Mackenzie Meter, the most recent EPA community engagement coordinator, told the Current in an email that she and Archer attend the CAG meeting “when we have technical information to share.” She added that the EPA holds community conversations at other Superfund sites across the nation, and during their Feb. 10 event at the Old Bull Brewery, more than a dozen residents talked to EPA representatives.
“A significant number of residents we spoke with are not interested in attending CAG meetings and appreciate the opportunity to ask questions in an informal local setting,” Meter wrote in the email.
Delys said sending EPA representatives to answer questions in person at the brewery and not at the CAG meetings sends the wrong message and raises mistrust. It’s only in the CAG meetings where various aspects of the cleanup are raised and questioned, although sometimes the discussions can get rather technical.
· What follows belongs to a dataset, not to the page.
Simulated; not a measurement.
{"formula": "Y2Fe14B", "space_group": "P4_2/mnm", "property": "a calculation that gave no result", "of": "relaxed structure and ground state", "method": {"name": "optB86b-vdW", "program": "VASP 6.6.1", "in_general": "The crystal is relaxed with density functional theory in VASP, a plane-wave PAW code, using optB86b-vdW, a nonlocal van der Waals functional, with spin. DFT starts from a learned potential's guess (PET-MAD or PET-OMat) where that lies near the starting structure, and from the starting structure too where the guess goes far. A few collinear magnetic orders are tried wherever a moment survives, and the relaxation keeps the starting symmetry unless such an order lowers it. All this is at 0 K, for perfectly ordered crystals, without zero-point energy, spin–orbit coupling or a Hubbard U. VASP gives the energies, forces and stresses, and our own optimiser moves the atoms and the cell, with the stress corrected for the finite cutoff."}, "notes": ["Its times may leave out other runs that it had begun."], "structure": {"relaxed_in": null, "starting_structure": "a measured one from the Crystallography Open Database", "before_relaxation": {"space_group": "P4_2/mnm", "cell": {"a": 8.758, "c": 12.005}, "sites": [["Y", "4f", 0.143, 0.143, 0], ["Y", "4g", 0.27, 0.73, 0], ["Fe", "4c", 0, 0.5, 0], ["Fe", "4e", 0, 0, 0.385], ["Fe", "8j", 0.182, 0.182, 0.254], ["Fe", "8j", 0.402, 0.402, 0.295], ["Fe", "16k", 0.037, 0.64, 0.176], ["Fe", "16k", 0.067, 0.724, 0.372], ["B", "4f", 0.377, 0.377, 0]]}}, "notes_on_the_results": {"notes": ["It was stopped before it finished."]}, "run_times": {"this_calculation": ["The learned potential PET-OMat, first guess at the structure, which DFT may not use (68 atoms): 11 s on 4 vCPUs (AMD EPYC).", "VASP, optB86b-vdW single point (68 atoms, 8 k-points, spin-polarised, light settings): 37 min on 32 vCPUs (Intel Xeon).", "The learned potential PET-OMat, finite-difference Hessian to precondition DFT's relaxation (68 atoms): 18 s on 4 vCPUs (AMD EPYC).", "VASP, optB86b-vdW relaxation, unfinished (68 atoms, 36 k-points, spin-polarised): 10 h on 32 vCPUs (Intel Xeon).", "Together these used 340 vCPU-hours."]}}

706 717 725 823 969 972 1027 1031 1037 1052 1210 1317 1350 1358 1380 1418 1419 1439 1441 1567 1581 1586 1590 1596 1603 3035 3036 3109 3110 3166 3166 3235 3729 3730 3733 3737 3800 3803 3803 3808", "B3LYP-D4_atoms_Å": "Al 0.000 0.000 0.000; C 1.681 1.681 3.407; C 0.869 0.727 2.590; O 0.873 0.937 1.315; C 0.158 -0.320 3.192; C -0.614 -1.243 2.468; C -1.340 -2.352 3.160; O -0.741 -1.201 1.186; H 2.727 1.653 3.059; H 1.312 2.706 3.235; H 1.641 1.449 4.478; H 0.211 -0.426 4.273; H -2.413 -2.290 2.917; H -1.204 -2.322 4.248; H -0.976 -3.317 2.769; O -1.511 1.223 0.094; O 0.685 1.168 -1.380; O -0.879 -0.970 -1.399; O 1.554 -1.126 -0.280; H -2.373 0.957 -0.268; H -1.684 1.679 0.936; H 1.640 1.194 -1.559; H 0.355 2.082 -1.430; H -1.593 -1.598 -1.200; H -1.052 -0.578 -2.271; H 2.408 -0.860 0.102; H 1.737 -1.522 -1.149", "its_clusters_with_outer_waters": [{"hydrogen_bonds_given_to_the_outer_waters": 8, "hydrogen_bonds_taken_from_them": 2, "ωB97M-V_charge_on_them_e": 0.64, "B3LYP-D4_bonds_to_the_centre_Å": {"carbonyl O of C₅H₇O₂": [1.883, 1.893], "H₂O": [1.885, 1.904, 1.917, 1.92]}, "ωB97M-V_chemical_potential_less_that_with_no_outer_waters_kJ_per_mol": -69.7}], "the_first_cluster's_B3LYP-D4_atoms_Å": "Al 0.000 0.000 0.000; C 1.802 1.460 3.501; C 1.048 0.512 2.622; O 0.754 0.946 1.443; C 0.682 -0.759 3.085; C -0.086 -1.667 2.339; C -0.518 -2.972 2.932; O -0.472 -1.440 1.134; H 2.725 1.774 2.986; H 1.196 2.367 3.657; H 2.052 1.016 4.472; H 0.970 -1.039 4.096; H -1.619 -3.021 2.931; H -0.147 -3.108 3.955; H -0.159 -3.796 2.294; O -1.708 0.813 0.330; O 0.428 1.431 -1.151; O -0.718 -1.007 -1.447; O 1.724 -0.785 -0.297; H -2.381 0.783 -0.411; H -1.717 1.753 0.658; H 1.314 1.524 -1.604; H -0.228 1.896 -1.738; H -1.454 -1.646 -1.259; H -0.852 -0.587 -2.341; H 2.524 -0.216 -0.166; H 1.897 -1.352 -1.107; O -0.895 0.202 -3.817; H -1.043 1.164 -3.634; H -1.549 -0.060 -4.482; O 3.880 0.837 -0.082; H 4.743 0.417 0.061; H 3.792 1.491 0.632; O 2.304 -2.209 -2.437; H 2.119 -1.566 -3.167; H 1.699 -2.951 -2.588; O 0.945 3.682 0.945; H 1.004 2.707 1.070; H 1.195 3.825 0.019; O -1.761 3.421 0.979; H -2.128 3.710 1.828; H -0.795 3.654 0.997; O 1.803 -0.193 -4.197; H 0.825 -0.043 -4.178; H 2.050 -0.246 -5.133; O -3.509 0.944 -1.619; H -3.497 1.928 -1.660; H -3.088 0.655 -2.444; O -1.003 2.757 -2.952; H -0.260 3.384 -3.121; H -1.732 3.245 -2.504; O -3.064 3.675 -1.419; H -3.645 4.445 -1.506; H -2.660 3.724 -0.519; O 2.700 1.746 -2.459; H 3.321 1.419 -1.775; H 2.565 1.024 -3.116; O -2.441 -2.747 -0.390; H -1.927 -2.479 0.400; H -3.338 -2.413 -0.232; O 1.375 4.075 -3.316; H 1.571 4.843 -2.760; H 1.945 3.353 -2.970"}], "run_times": ["a search by a learned potential (OrbMol-v2, with a cheap continuum), with single points by B3LYP-D4 in C-PCM water in PySCF, 3 runs (3 to 22 atoms): 18 to 154 s each on 8 vCPUs (AMD EPYC).", "relaxation of the likeliest forms by B3LYP-D4 in C-PCM water, in PySCF, 2 runs (19 to 30 atoms): 181 to 678 s each on 8 vCPUs (AMD EPYC).", "a search by a learned potential (OrbMol-v2, with a cheap continuum), with single points and forces by B3LYP-D4 in C-PCM water in PySCF (22 atoms): 209 s on 8 vCPUs (AMD EPYC).", "relaxation of the likeliest forms by B3LYP-D4 in C-PCM water, in PySCF, 2 runs (3 to 14 atoms): 17 to 129 s each on 4 vCPUs (AMD EPYC).", "vibrations by B3LYP-D4 in C-PCM water, in PySCF, 2 runs (3 to 14 atoms): 5 to 218 s each on 4 vCPUs (AMD EPYC).", "def2-TZVPD single points in PySCF, in four functionals in SMD water, and in ωB97M-V also in C-PCM and a vacuum, 8 runs (3 to 27 atoms): 11 to 1,553 s each on 4 vCPUs (AMD EPYC, Intel Xeon).", "vibrations by B3LYP-D4 in C-PCM water, in PySCF, 2 runs (19 to 27 atoms): 289 to 888 s each on 16 vCPUs (AMD EPYC, Intel Xeon).", "a search of outer waters by a learned potential (OrbMol-v2, with a cheap continuum), 7 runs (50 to 63 atoms): 811 to 1,266 s each on 32 vCPUs (AMD EPYC).", "relaxation with outer waters by B3LYP-D4 in C-PCM water, in PySCF, 7 runs (50 to 63 atoms): 524 to 1,426 s each on 16 vCPUs (AMD EPYC).", "vibrations with outer waters by B3LYP-D4 in C-PCM water, in PySCF, 15 runs (50 to 63 atoms): 952 to 2,920 s each on 32 vCPUs (AMD EPYC, Intel Xeon).", "def2-TZVPD single points in PySCF, in three functionals in SMD water, 6 runs (50 to 55 atoms): 827 to 2,255 s each on 16 vCPUs (AMD EPYC).", "a search by a learned potential (OrbMol-v2, with a cheap continuum), with single points by B3LYP-D4 in C-PCM water in PySCF (30 atoms): 458 s on 16 vCPUs (AMD EPYC).", "a search by a learned potential (OrbMol-v2, with a cheap continuum), with single points and forces by B3LYP-D4 in C-PCM water in PySCF, 2 runs (30 atoms): 413 to 425 s each on 16 vCPUs (Intel Xeon).", "def2-TZVPD single points in PySCF, in three functionals in SMD water (63 atoms): 1,044 s on 32 vCPUs (Intel Xeon)."]}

Over the years, the CAG - which includes representatives of Frenchtown, Missoula County, the state of Montana and the Confederated Salish and Kootenai Tribes - has repeatedly pushed for more sampling, either on the mill site with groundwater or soil or in the Clark Fork River. The EPA has often balked, because the “potentially responsible parties” or PRP’s - MLH Montana, WestRock, International Paper Company and M2Green Redevelopment - resist having to pay for a lot of sampling. But it was only because of additional sampling that the state of Montana learned a consumption advisory needed to be issued for fish in the Clark Fork River due to contamination from wood-processing chemicals.
The EPA’s responsiveness to CAG requests and questions has also changed with presidential administrations. Some of the promises the EPA made under the Obama and Biden administrations were reduced or eliminated under the two Trump administrations, such as former EPA Regional administrator KC Becker’s promise in February 2023 to conduct additional sampling using EPA money. Regional directors have been repeatedly replaced in Denver’s EPA Region 8 headquarters.
Delys said she appreciated that Montana Department of Environmental Quality employees remained engaged and are still coming to the CAG meetings and answering the CAG’s questions to the extent they can.
“The CAG - we exist to be the trusted, consistent forum where the community can receive information. They can ask questions, and they can meaningfully participate in discussions related to cleanup. We feel (the EPA are) fragmenting the opportunity for the community to get information,” Delys said. “I would have loved to have had a community conversation about how can we get more people to the CAG meetings. We agree we need more people there. Had they come to us and said ‘Let’s try something else,’ but they didn’t. Mackenzie briefly mentioned (the brewery meetings) in the fall, and then we heard about it in an EPA newsletter. That’s how we found out - they didn’t tell us and they didn’t mention the CAG in the newsletter.”
The next CAG meeting will be this Thursday at 6 p.m. in the Frenchtown Rural Fire Hall. The public is urged to attend. According to a March 2 post on the CAG Facebook page, “Critical decisions about the cleanup of the former Smurfit-Stone Mill site are approaching. If Frenchtown residents are not actively involved, those decisions will be finalized without meaningful community input, and our community will live with the outcome.”